--- TASK DETAILS ---
Once the line with "GaAl4P2As3 (R3m), +5.4%" is found in the entries below, print it and each following line exactly, stopping after the line with "SnPb3S4 (Cmmm, orthorhombic), on"; print nothing else.

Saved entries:
···

DFT results

When SrAgTeBr (P4/nmm, #129) is calculated with HSE06, the calculated VBM–CBM gap is 1.95 eV.
We ran r2SCAN on the (11-20) surface of CaMg5As4 (P-3m1) (8.6 Å film) and found that its calculated VBM–CBM gap is 1.39 eV.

{"compound": "Ni3Sn2V(PO4)6", "space_group": "R3", "method": "r²SCAN+U", "⟨q_Bader⟩(Ni) [e]": 1.45, "⟨q_Bader⟩(Sn) [e]": 2.67, "⟨q_Bader⟩(V) [e]": 2.28, "⟨q_Bader⟩(P) [e]": 3.89, "⟨q_Bader⟩(O) [e]": -1.47}
{"compound": "SrCa2Pt2", "space_group": "Cmc21", "method": "DFT-r2SCAN", "unscreened Drude ħω_p [eV]": 1.55, "lowest bare plasma energy over all polarisations [eV]": 1.45, "lowest-energy plasmon [eV]": 10.07, "−ε′/ε″ (633 nm)": 0.15, "solar-weighted absorptance of an optically thick sample [%]": 50, "T_lum (film thickness 10 nm) [%]": 44}
{"compound": "Cm2O2S", "space_group": "P-3m1, trigonal", "method": "DFT-r2SCAN", "number of electrons in occupied 6d states per curium atom": 1.4, "centroid of the occupied Cm 6d PDOS (VBM set to zero) [eV]": -3.07, "number of electrons in occupied 5f states per curium atom": 7.1, "centroid of the occupied Cm 5f PDOS (VBM set to zero) [eV]": -1.31, "oxygen 2p occupation number per atom": 4.8, "DOS-weighted average of E − E_VBM over occupied O 2p states [eV]": -2.94}
{"compound": "Sc3Ni4B4C3", "space_group": "I4/mmm, tetragonal", "method": "DFT-r2SCAN", "scandium 3d occupation number per atom": 1.7, "occupied Sc 3d band center relative to the Fermi level [eV]": -3.17, "nickel 3d occupation number per atom": 8.8, "occupied Ni 3d band center relative to the Fermi level [eV]": -2.75, "boron 2p occupation number per atom": 2.7, "occupied B 2p band center relative to the Fermi level [eV]": -5.12}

CAuClSe (Cmcm), -1% biaxial strain in the (010) plane | SevenNet-0+D3(BJ) (machine-learned potential) (remark: doubtful: it relaxed to a cell whose proportions differ from the given one's by over 8%) | E_strain: 0.384 meV atom⁻¹ | average in-plane normal stress (+ tensile, − compressive): -0.184 GPa
RhPt4CrP (P4/mmm, tetragonal) | BEEF-vdW | density of states N(E) averaged over approximately E_F ± 0.2 eV: 1.149 states/eV per atom | electron spin polarization in an energy window around E_F: 66.00 % | highest spin moment of any atom: 2.906 Bohr magnetons
ordered K2LiAl0.5Ga0.5P2 (I222, orthorhombic), at 2 GPa | DFT (r2SCAN) | average electron effective mass: 0.71 mₑ
Al3Ag3Co2 (P4/mmm, tetragonal) | hybrid DFT (HSE06) | computed band-gap energy: 0.00 eV
Zn3SrBa3Cl14 (P31m, trigonal) | DFT (PBEsol) | ΔE_f: -1.99 eV/atom
SnGe3Se2Te2 (R3m) | DFT (LDA) | orientationally averaged effective hole mass (harmonic average): 0.223 mₑ
manganese tungsten oxide (P2/c, monoclinic) | SCAN (remark: doubtful) | average electron effective mass: 2.36 mₑ
Pd4GeSi (P4/mmm) | PBEsol+DMFT | largest paramagnetic-state d-shell local moment at long times: 0.013 Bohr magnetons | max. instantaneous d moment: 0.757 Bohr magnetons | QP mass enhancement: 1.022
TiZn2Ag4GeTe8 (C2, monoclinic) | DFT (r2SCAN) | density ρ: 5.775 g/cm^3 | average nearest-neighbor distance: 2.666 Å | lattice parameter along the a axis: 8.980 Å | length of lattice vector b: 12.14 Å | unit-cell parameter c: 8.983 Å | lattice parameter β (conventional cell): 90.01 degrees
CdCu2GeS2Se2 (C2, monoclinic) | hybrid DFT (HSE06) | lattice parameter along the a axis: 12.18 Å | length of lattice vector b: 5.650 Å | unit-cell parameter c: 5.664 Å | density ρ: 5.105 g/cm^3 | average nearest-neighbor distance: 2.336 Å | lattice parameter β (conventional cell): 117.0 degrees
NiCaF6 (R-3, rhombohedral) | hybrid DFT (HSE06) | ΔE_f: -2.52 eV/atom
PdNb2 (Fmmm, orthorhombic) | hybrid DFT (HSE06) | density of states N(E) averaged over approximately E_F ± 0.2 eV: 0.559 states/eV per atom | mean Fermi velocity ⟨v_F⟩: 6.117 10⁵ m/s | Hill shear modulus: 67.18 GPa | modulus of elasticity (Hill average): 180.9 GPa | polycrystalline Poisson's ratio ν (Hill average): 0.347 | polycrystalline P-wave velocity: 5.425 km/s
Mn6CN2 (P-31m, trigonal), at 5 GPa | DFT (PBEsol) | lattice parameter along the a axis: 4.696 Å | unit-cell parameter c: 4.319 Å | density ρ: 7.441 g/cm^3 | average nearest-neighbor distance: 1.902 Å | shortest Mn nearest-neighbour distance: 1.900 Å | distance from Mn to its farthest first-shell neighbor: 1.918 Å
Bi4Au3AgO8 (R-3m, rhombohedral) | DFT (PBEsol) | bulk elastic modulus: 103 GPa
GaAl2N3 (Amm2), on the lattice of InAl2N3 | DFT (PBEsol) | average electron effective mass: 0.19 mₑ
GaAl4P2As3 (R3m), +5.4% shear strain between [11-20] and [0001] | SevenNet-l3i5 (machine-learned potential) | E_strain: 6.147 meV atom⁻¹ | shear stress component: 1.641 GPa
CuAgF3 (Pm-3m, cubic) | DFT (LDA) | volume per atom: 11.5 Å³ per atom
WZn12 (Im-3) | HSE12s | computed band-gap energy: 0.00 eV
PbZn2Se4 (I-42m, tetragonal) | SevenNet-0 (machine-learned potential) | ΔE_f: -0.42 eV/atom
C10Br8N2 (P2_1/c, monoclinic), at 3 GPa | DD-RSH-CAM | computed band-gap energy: 4.13 eV
L12 Pt3Fe, at 10 GPa | MVS (remark: not the ground state) | magnetic moment per atom: 1.26 Bohr magnetons per atom; vs observed: Fe0.25Pt0.75 (alloy, Fm-3m) at ambient pressure: saturation moment per atom = 0.94 μB (4.2 K, magnetization)
ScGa3C3 (P63/mmc) | hybrid DFT (HSE06) | volume per atom: 12.0 Å³ per atom
PdK2 (P6/mmm, hexagonal) | DFT (r2SCAN) | ΔE_f: 0.23 eV/atom
Fe2BeSi (Fm-3m, cubic), on the lattice of CoFe2Si | DFT (PBEsol) | density of states N(E) averaged over approximately E_F ± 0.2 eV: 0.981 states/eV per atom | mean Fermi velocity ⟨v_F⟩: 3.224 10⁵ m/s | electron spin polarization in an energy window around E_F: -61.55 % | highest spin moment of any atom: 0.645 Bohr magnetons
Co7Ta2 (C2/m, monoclinic) | MACE-MPA-0 (machine-learned potential) | lowest zone-centre optic mode frequency (negative when imaginary): 76.55 cm-1
SnPb3S4 (Cmmm, orthorhombic), on the lattice of Pb3SnSe4 | DFT (PBEsol) | bulk elastic modulus: 38 GPa
MnGeI4 (C2/m, monoclinic) | r2SCAN+rVV10 | density ρ: 5.078 g/cm^3 | average nearest-neighbor distance: 2.922 Å | lattice parameter along the a axis: 13.95 Å | length of lattice vector b: 4.164 Å | unit-cell parameter c: 7.265 Å | lattice parameter β (conventional cell): 100.0 degrees
manganese(II) selenate (Cmcm, orthorhombic), -2.25% biaxial strain in the (001) plane, other dimensions held | hybrid DFT (HSE06) | magnetic moment per atom: 0.83 Bohr magnetons per atom
PtIn3 (I4/mmm) | HSE12 (remark: without LO-TO splitting) | highest Γ-point phonon frequency: 151 cm-1
ordered Sn0.75Si0.25 (Imm2, orthorhombic) | SOGGA | ΔE_f: 0.11 eV/atom
Zn3Lu4Ga (P4/mmm) | DFT (r2SCAN) | ΔE_f: -0.45 eV/atom
BaMgAgGa (R3m), at 1.5 GPa | CHGNet 0.3.0 (machine-learned potential) | volume per atom: 27.1 Å³ per atom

First-principles data

A neutral Li interstitial in La2GeS5 in Pbam (32-atom cell, from the pure elements) was studied in PBEsol (remark: doubtful: a reported test of magnetic order or of stability may not show what is said of it), where its E_form equals -1.4 eV. Within HSE06, a free-standing 2D crystal of IrSF (remark: doubtful) is found to have a CBM depth below vacuum of 3.6 eV. Ge on the Si site (Ge_Si) in CaLaGaSi in Amm2 (1 in 7) was studied in r²SCAN, where its DOS within ~0.4 eV of EF equals 0.454 states/eV per atom. TiIrZnGa (110) in F-43m (8.6 Å film) was studied in r²SCAN+SOC, where its workfunction equals 4.5 eV. InAl2Ga2Sb5 in Imm2 was studied in PBEsol, where its CBM effective mass equals 0.03 m₀. P on the O site (P_O) in MgHOF in Pnma (1 in 8) was studied in PBEsol, where its total spin moment ms of the cell equals 1 μ_B. Within r²SCAN, MgY2Ga2 (100) in P4/mbm (7.3 Å film) (remark: doubtful) is found to have a DOS within ~0.2 eV of EF of 0.913 states/eV per atom. Within rVV10, a free-standing 2D crystal of B2S2O9 in C2 (2 layers) is found to have a cleavage energy of 0.3 J/m2. A neutral As antisite on the N site (As_N) (site 2 of 3) in Ga2NAs in Pm (24-atom cell, from the pure elements) was studied in r²SCAN, where its E_form equals -0.6 eV. Within r²SCAN, a sheet of ZrVTe4 is found to have a DOS within ~0.4 eV of EF of 0.459 states/eV per atom, a spin polarization around the Fermi energy of 58.86 % and a largest on-site spin moment of 1.828 μ_B. Within EV93, Mg2CdZnS4 in Cm is found to have a calculated lowest direct bandgap of 2.870 eV. Within PBEsol, LaAuZn2Ge in I4mm is found to have a DOS within ~0.4 eV of EF of 0.389 states/eV per atom. Na on the Nb site (Na_Nb) in cubic Laves phase NbCr2 (1 in 8) was studied in r²SCAN, where its substitution energy E_sub equals 3.7 eV. A neutral Ag antisite on the Cu site (Ag_Cu) (site 2 of 2) in AgCu2BiF8 in I-4 (24-atom cell, from the pure elements) was studied in r²SCAN, where its E_form equals 1.5 eV. Ga on the Al site (Ga_Al) (next to 6 Al, 3 Cu and 3 W) in WMoCu2Al8 in P312 (1 in 24) was studied in vdW-DF3-opt1 (remark: doubtful: it includes the strain energy of another functional's geometry), where its substitution energy E_sub equals 0.2 eV. A neutral Pt antisite on the Y site (Pt_Y) (6-fold site) in Y2Pt5Cu5 in Pmmm (24-atom cell) was studied in HSE06, where its DOS within ~0.4 eV of EF equals 0.321 states/eV per atom. The (100) surface of Ir2Si in Pnma (10.5 Å film) was studied in HSEsol, where its workfunction equals 5.0 eV. A neutral Pt-site vacancy (V_Pt) in ordered PtGe0.5Sn0.5 in Pmmn (32-atom cell, from the pure elements) was studied in r²SCAN, where its E_form equals 1.3 eV. Within MACE-MPA-0 (machine-learned potential), As on the Si site (As_Si) (10-fold site) in molybdenum disilicide in Pnma (1 in 16) is found to have a substitution energy E_sub of 0.8 eV. A neutral Ga-on-Sc antisite in Y2ScGa6 in P-31m (54-atom cell, from the pure elements) was studied in PBEsol (remark: doubtful), where its E_form equals 2.7 eV. Within r²SCAN, Ti on the Mo site (Ti_Mo) in tetragonal strontium molybdate (1 in 4) is found to have a total spin moment ms of the cell of 2 μ_B. hexagonal perovskite rubidium cobalt trichloride (11-20) in P63/mmc (6.9 Å film) was studied in r²SCAN+rVV10, where its largest on-site spin moment equals 2.628 μ_B. Within HISS, SrZn2F6 (010) in C2/m (4.0 Å film) is found to have an E_vac − E_VBM of 10.1 eV. Within PET-OMat-S (machine-learned potential), a neutral Se antisite on the Te site (Se_Te) in SrAl2Se2Te2 in Cccm (28-atom cell, from the pure elements) is found to have an E_form of -0.7 eV. A neutral Ge-site vacancy (V_Ge) in Sn2GeSiO8 in P2/m (48-atom cell) was studied in PBEsol (remark: doubtful: the moment doesn't fit the electron count, so bands are partly filled on this k-mesh), where its calculated width of the largest electronic gap close to EF equals 1.781 eV and its calculated HOMO-LUMO energy gap ΔEHL equals 0.000 eV. Within MACE-MPA-0 (machine-learned potential), CoAsP in P21/c is found to have an E_f of -0.4 eV/atom. Within AM05, Na6CrFeSi2C2O14 in Pm (remark: not the ground state) is found to have a largest on-site spin moment of 3.629 μ_B. The (010) surface of CaP4 in P21/c (5.2 Å film) was studied in HSE06, where its calculated lowest direct bandgap equals 1.126 eV. The (11-20) surface of PdNiIn3 in P-3m1 (6.7 Å film) was studied in LDA, where its workfunction equals 4.4 eV. Within optB88-vdW, Y on the Zr site (Y_Zr) in ZrVB4 in P6/mmm (1 in 4) is found to have a DOS within ~0.4 eV of EF of 0.300 states/eV per atom. Within r²SCAN+D3(BJ)-ATM, Ir on the Nb site (Ir_Nb) in orthorhombic potassium niobium oxide (1 in 6) is found to have a total spin moment ms of the cell of 2 μ_B and a largest on-site spin moment of 0.830 μ_B. Within rev-vdW-DF2, AgSn2InTe4 in P2/m is found to have a DOS within ~0.4 eV of EF of 0.379 states/eV per atom.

···

--- EXERCISE ANSWER ---
GaAl4P2As3 (R3m), +5.4% shear strain between [11-20] and [0001] | SevenNet-l3i5 (machine-learned potential) | E_strain: 6.147 meV atom⁻¹ | shear stress component: 1.641 GPa
CuAgF3 (Pm-3m, cubic) | DFT (LDA) | volume per atom: 11.5 Å³ per atom
WZn12 (Im-3) | HSE12s | computed band-gap energy: 0.00 eV
PbZn2Se4 (I-42m, tetragonal) | SevenNet-0 (machine-learned potential) | ΔE_f: -0.42 eV/atom
C10Br8N2 (P2_1/c, monoclinic), at 3 GPa | DD-RSH-CAM | computed band-gap energy: 4.13 eV
L12 Pt3Fe, at 10 GPa | MVS (remark: not the ground state) | magnetic moment per atom: 1.26 Bohr magnetons per atom; vs observed: Fe0.25Pt0.75 (alloy, Fm-3m) at ambient pressure: saturation moment per atom = 0.94 μB (4.2 K, magnetization)
ScGa3C3 (P63/mmc) | hybrid DFT (HSE06) | volume per atom: 12.0 Å³ per atom
PdK2 (P6/mmm, hexagonal) | DFT (r2SCAN) | ΔE_f: 0.23 eV/atom
Fe2BeSi (Fm-3m, cubic), on the lattice of CoFe2Si | DFT (PBEsol) | density of states N(E) averaged over approximately E_F ± 0.2 eV: 0.981 states/eV per atom | mean Fermi velocity ⟨v_F⟩: 3.224 10⁵ m/s | electron spin polarization in an energy window around E_F: -61.55 % | highest spin moment of any atom: 0.645 Bohr magnetons
Co7Ta2 (C2/m, monoclinic) | MACE-MPA-0 (machine-learned potential) | lowest zone-centre optic mode frequency (negative when imaginary): 76.55 cm-1
SnPb3S4 (Cmmm, orthorhombic), on the lattice of Pb3SnSe4 | DFT (PBEsol) | bulk elastic modulus: 38 GPa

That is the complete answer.